So. A friend of mine sent me the following link with the Boy Scouts advertising announcement.

http://adsoftheworld.com/media/print/boy_scouts_of_america_prepared

hmmmmmmmmmmmmmmmmmmmmmmmmmm ….

Well. Here’s the deal. And I admit. I may not be the best person to be providing a point of view here because I care about the Boy Scouts (therefore I may be biased toward being critical). But. I have a couple of problems … oops .. issues with this effort.

1.    No one cares if you (or your company) are 100 years old if that is all you say. If you are waiting to let people arrive at their own conclusion (and you are hoping against hope that they believe it means “hey, I am reliable and you can count on me”), you are screwed. Because most people will suggest 100 years old means you are  … well … old … and not relevant. (hmmmmmmmmm … I believe that would be the existing issue the Boy Scouts are dealing with so maybe the intent of this advertising is to support and encourage that belief? Ok. If that is the intent they nailed it).

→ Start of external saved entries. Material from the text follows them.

Relaxed structures: F-43m AlP(100) on I-4 ZnAl2Se4(100)

4 cells of AlP(100) on 1 of ZnAl2Se4(100), with [010] along [010]; the film is strained by +1.5% and −0.7% in the plane and −0.3% along its normal. The learned potential PET-MAD placed the film on the substrate, for up to three pairs of terminations. DFT then relaxed up to 6 Å on each side of the interface, with the rest of the substrate held and the rest of the film rigid, and the same atoms of each slab alone.

The interface (42 Al, 28 P, 28 Se and 7 Zn atoms), relaxed in r2SCAN+rVV10:
105
Lattice="5.5429 0 0 0 10.8518 0 0 0 53.76" pbc="T T F"
Se 1.463 1.282 7.445
Se 4.113 4.137 7.556
Al 2.74 2.65 8.788
Zn 0.349 0.457 9.277
Al 5.171 4.981 9.377
Se 4.135 6.881 10.333
Se 1.454 9.416 10.387
Se 4.095 1.47 10.484
Se 1.417 3.954 10.451
Zn 2.758 5.45 11.834
Al 0.011 8.152 11.815
Al 2.786 10.835 11.802
Se 1.373 1.414 13.132
Se 4.231 3.991 13.184
Se 4.083 9.417 13.219
Se 1.403 6.86 13.275
Zn 0 0 14.587
Al 2.771 2.713 14.587
Al 0 5.426 14.587
Se 4.14 6.86 15.899
Se 4.175 1.435 16.047
Se 1.312 3.991 15.991
Se 1.46 9.417 15.955
Al 2.771 0 17.359
Zn 2.771 5.426 17.359
Al 0 8.139 17.359
Se 1.368 1.435 18.671
Se 4.231 3.991 18.727
Se 1.403 6.86 18.818
Se 4.083 9.417 18.762
Zn 0 0 20.13
Al 2.771 2.713 20.13
Al 0 5.426 20.13
Se 4.135 6.861 21.437
Se 1.305 3.985 21.534
Se 1.464 9.415 21.481
Se 4.183 1.436 21.585
Zn 2.75 5.431 22.884
Al 0.004 8.143 22.892
Al 2.785 10.839 22.886
Se 1.384 1.43 24.203
Se 4.245 4.006 24.239
Se 4.096 9.421 24.295
Se 1.398 6.854 24.356
Al 2.874 2.631 25.614
Zn 0.007 0.003 25.697
Al 5.381 5.573 25.66
P 4.159 1.331 27.042
Se 1.395 4.079 27.004
P 4.082 6.914 26.962
Se 1.477 9.393 26.975
Al 2.925 5.562 28.415
Al 5.525 8.089 28.36
Al 2.769 10.819 28.399
Al 5.481 2.64 28.457
P 1.403 1.347 29.767
P 4.165 4.072 29.775
P 1.407 6.78 29.759
P 4.178 9.481 29.757
Al 2.781 2.706 31.138
Al 0.034 5.428 31.13
Al 2.791 8.136 31.124
Al 0.006 10.834 31.126
P 4.173 1.349 32.492
P 1.402 4.063 32.497
P 4.176 6.775 32.491
P 1.402 9.489 32.492
Al 0.017 2.706 33.857
Al 2.788 5.419 33.857
Al 0.017 8.132 33.857
Al 2.788 10.845 33.857
P 1.403 1.35 35.219
P 4.174 4.063 35.219
P 1.403 6.776 35.219
P 4.174 9.489 35.219
Al 2.788 2.706 36.581
Al 0.017 5.419 36.581
Al 2.788 8.132 36.581
Al 0.017 10.845 36.581
P 4.174 1.35 37.942
P 1.403 4.063 37.942
P 4.174 6.776 37.942
P 1.403 9.489 37.942
Al 0.017 2.706 39.304
Al 2.788 5.419 39.304
Al 0.017 8.132 39.304
Al 2.788 10.845 39.304
P 1.402 1.349 40.641
P 1.402 6.775 40.641
P 4.17 4.059 40.678
P 4.17 9.485 40.678
Al 0.041 0.01 42.01
Al 2.763 2.684 42.018
Al 0.041 5.436 42.01
Al 2.763 8.11 42.018
P 4.175 1.341 43.378
P 1.398 4.062 43.402
P 4.175 6.767 43.378
P 1.398 9.488 43.402
Al 5.205 3.049 44.653
Al 3.147 5.063 44.657
Al 5.205 8.475 44.653
Al 3.147 10.489 44.657
P 4.146 4.025 46.347
P 4.146 9.451 46.347

The strained slab of F-43m AlP(100) alone (28 Al and 28 P atoms), relaxed in r2SCAN+rVV10:
56
Lattice="5.5429 0 0 0 10.8518 0 0 0 33.6" pbc="T T F"
P 4.15 1.373 7.03
P 4.15 6.799 7.03
Al 3.145 0.339 8.697
Al 5.203 2.357 8.698
Al 3.145 5.764 8.697
Al 5.203 7.783 8.698
P 1.401 1.344 9.96
P 4.177 4.063 9.986
P 1.401 6.77 9.96
P 4.177 9.489 9.986
Al 2.77 2.715 11.35
Al 2.771 8.141 11.35
Al 0.035 5.404 11.356
Al 0.035 10.83 11.356
P 4.173 1.347 12.704
P 1.404 4.058 12.725
P 4.173 6.773 12.704
P 1.404 9.484 12.725
Al 0.019 2.7 14.076
Al 2.79 5.413 14.076
Al 0.019 8.126 14.076
Al 2.79 10.839 14.076
P 1.404 1.344 15.438
P 4.176 4.057 15.438
P 1.404 6.77 15.438
P 4.176 9.483 15.438
Al 2.79 2.7 16.8
Al 0.019 5.413 16.8
Al 2.79 8.126 16.8
Al 0.019 10.839 16.8
P 4.176 1.344 18.161
P 1.404 4.057 18.161
P 4.176 6.77 18.161
P 1.404 9.483 18.161
Al 0.019 2.7 19.523
Al 2.79 5.413 19.523
Al 0.019 8.126 19.523
Al 2.79 10.839 19.523
P 1.403 1.343 20.86
P 4.172 4.053 20.897
P 1.403 6.769 20.86
P 4.172 9.479 20.897
Al 0.043 0.004 22.229
Al 2.764 2.678 22.237
Al 0.043 5.43 22.229
Al 2.764 8.104 22.237
P 4.176 1.336 23.597
P 1.4 4.056 23.621
P 4.176 6.762 23.597
P 1.4 9.482 23.621
Al 5.206 3.043 24.872
Al 3.148 5.057 24.876
Al 5.206 8.469 24.872
Al 3.148 10.483 24.876
P 4.148 4.019 26.566
P 4.148 9.445 26.566

The interface (42 Al, 28 P, 28 Se and 7 Zn atoms), relaxed in r2SCAN+rVV10:
105
Lattice="5.5429 0 0 0 10.8518 0 0 0 51.84" pbc="T T F"
Se 1.463 1.282 6.725
Se 4.113 4.137 6.837
Al 2.74 2.65 8.068
Zn 0.349 0.457 8.557
Al 5.171 4.981 8.658
Se 4.135 6.881 9.614
Se 1.417 3.954 9.731
Se 1.454 9.416 9.667
Se 4.095 1.47 9.764
Zn 2.758 5.45 11.114
Al 0.011 8.152 11.096
Al 2.786 10.835 11.082
Se 1.373 1.414 12.412
Se 4.231 3.991 12.464
Se 4.083 9.417 12.499
Se 1.403 6.86 12.556
Zn 0 0 13.867
Al 2.771 2.713 13.867
Al 0 5.426 13.867
Se 4.14 6.86 15.179
Se 1.46 9.417 15.235
Se 4.175 1.435 15.327
Se 1.312 3.991 15.271
Al 2.771 0 16.639
Zn 2.771 5.426 16.639
Al 0 8.139 16.639
Se 1.368 1.435 17.951
Se 4.231 3.991 18.007
Se 4.083 9.417 18.042
Se 1.403 6.86 18.098
Zn 0 0 19.41
Al 2.771 2.713 19.41
Al 0 5.426 19.41
Se 4.135 6.848 20.739
Se 1.444 9.368 20.738
Se 1.314 4.004 20.813
Se 4.192 1.416 20.862
Al 2.799 10.765 22.106
Zn 2.719 5.455 22.236
Al 0.021 8.096 22.194
Se 1.491 1.463 23.357
Se 4.237 4.058 23.532
Se 4.085 9.377 23.596
Se 1.377 6.892 23.732
Zn 5.343 0.355 24.54
Al 2.837 2.716 24.927
Al 5.378 5.537 25.083
Se 1.449 4.101 26.249
Se 4.057 1.21 26.304
Al 4.663 6.339 27.43
Al 0.009 2.66 27.646
P 1.423 1.109 28.573
P 4.087 4.189 28.686
P 4.659 8.528 28.675
P 0.829 7.051 28.921
Al 2.664 2.564 29.954
Al 0.065 10.656 29.959
Al 2.793 7.928 30.121
Al 5.446 5.285 30.266
P 4.099 1.143 31.296
P 1.346 3.861 31.45
P 1.373 9.327 31.426
P 4.012 6.564 31.594
Al 5.459 2.483 32.761
Al 5.493 7.963 32.807
Al 2.74 10.7 32.783
Al 2.662 5.186 32.873
P 1.317 1.157 34.169
P 4.088 3.87 34.169
P 1.317 6.583 34.169
P 4.088 9.296 34.169
Al 2.703 2.514 35.531
Al 5.474 5.227 35.531
Al 2.703 7.94 35.531
Al 5.474 10.653 35.531
P 4.088 1.157 36.893
P 1.317 3.87 36.893
P 4.088 6.583 36.893
P 1.317 9.296 36.893
Al 5.474 2.514 38.254
Al 2.703 5.227 38.254
Al 5.474 7.94 38.254
Al 2.703 10.653 38.254
P 1.317 1.157 39.616
P 4.088 3.87 39.616
P 1.317 6.583 39.616
P 4.088 9.296 39.616
Al 2.705 2.511 40.987
Al 5.476 5.225 40.964
Al 2.705 7.937 40.987
Al 5.476 10.651 40.964
P 4.099 1.14 42.334
P 1.306 3.88 42.331
P 4.099 6.566 42.334
P 1.306 9.306 42.331
Al 5.475 2.512 43.714
Al 2.7 5.223 43.724
Al 5.475 7.938 43.714
Al 2.7 10.649 43.724
P 1.482 1.331 45.122
P 3.919 3.691 45.121
Al 5.464 5.23 45.075
P 1.482 6.756 45.122
P 3.919 9.116 45.121
Al 5.464 10.656 45.075

The strained slab of F-43m AlP(100) alone (28 Al and 28 P atoms), relaxed in r2SCAN+rVV10:
56
Lattice="5.5429 0 0 0 10.8518 0 0 0 30.24" pbc="T T F"
P 1.487 0.975 6.871
Al 5.47 2.513 6.859
P 3.913 4.053 6.873
P 1.488 6.402 6.871
Al 5.471 7.94 6.859
P 3.914 9.479 6.873
Al 2.7 2.513 8.282
Al 5.474 5.226 8.296
Al 2.702 7.939 8.282
Al 5.474 10.652 8.297
P 4.092 1.166 9.674
P 1.311 3.858 9.675
P 4.092 6.592 9.674
P 1.312 9.284 9.675
Al 5.473 2.512 11.043
Al 2.702 5.225 11.029
Al 5.473 7.938 11.043
Al 2.702 10.651 11.029
P 1.316 1.156 12.398
P 4.087 3.869 12.398
P 1.316 6.581 12.398
P 4.087 9.294 12.398
Al 2.702 2.512 13.759
Al 5.473 5.225 13.759
Al 2.702 7.938 13.759
Al 5.473 10.651 13.759
P 4.087 1.156 15.121
P 1.316 3.869 15.121
P 4.087 6.581 15.121
P 1.316 9.294 15.121
Al 5.473 2.512 16.482
Al 2.702 5.225 16.482
Al 5.473 7.938 16.482
Al 2.702 10.651 16.482
P 1.316 1.156 17.844
P 4.087 3.869 17.844
P 1.316 6.581 17.844
P 4.087 9.294 17.844
Al 2.704 2.509 19.216
Al 5.475 5.223 19.192
Al 2.704 7.935 19.216
Al 5.475 10.649 19.192
P 4.098 1.138 20.563
P 1.306 3.878 20.559
P 4.098 6.564 20.563
P 1.306 9.304 20.559
Al 5.474 2.51 21.942
Al 5.474 7.936 21.942
Al 2.7 5.221 21.952
Al 2.7 10.647 21.952
P 3.918 3.689 23.349
Al 5.463 5.228 23.303
P 3.918 9.114 23.349
Al 5.463 10.654 23.303
P 1.481 1.329 23.35
P 1.481 6.754 23.35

2.    I don’t really see why I would choose to either be a Boy Scout or have my son (if I had one) become a Boy Scout. (ok. what I am saying is leveraging off a 100 year heritage is not compelling enough to make me choose)

3.     I would be fine with leveraging a message from 100 years if it were buttressed with some unexpected possibly contradictory thought (anyone surprised here?) that made people think about Boy Scouts differently. (best example I can think of continues to be the Girl Scouts ad I posted once).

Girl Scout example:

Ok. That is the Girl Scouts.

But. In the end I would suggest the Boy Scouts truly missed an opportunity.

The Boy Scouts don’t do a lot of advertising. Therefore missing opportunities like this one means they had better be prepared to continue dealing with the relevancy issues they have already been dealing with.

Be prepared to be called old (or maybe better said “continue to be called old).

Be prepared to explain why the heck they spend money to say nothing like this.

Oh.

And be prepared to do something else.

I do love the decision on the production style. It looks beautiful and classic.

The truly missed opportunity is that if they had put a non classic looking evocative message on that production style they would have had the opportunity to suggest that Boy Scouts actually has both those characteristics – classic & contemporary.

For example (harkening back to my point 3 above) imagine if they used one of these  images with a headline that says something like “100 years of values in every One of our scouts”:

Are they exactly right?

Nope.

Would people take a look?

Yup.

Would people start thinking that maybe the Boy Scouts were changing? Maybe.

Instead?

The Boy Scout just look classically old and dated.

Awesome organization. Poor communications execution.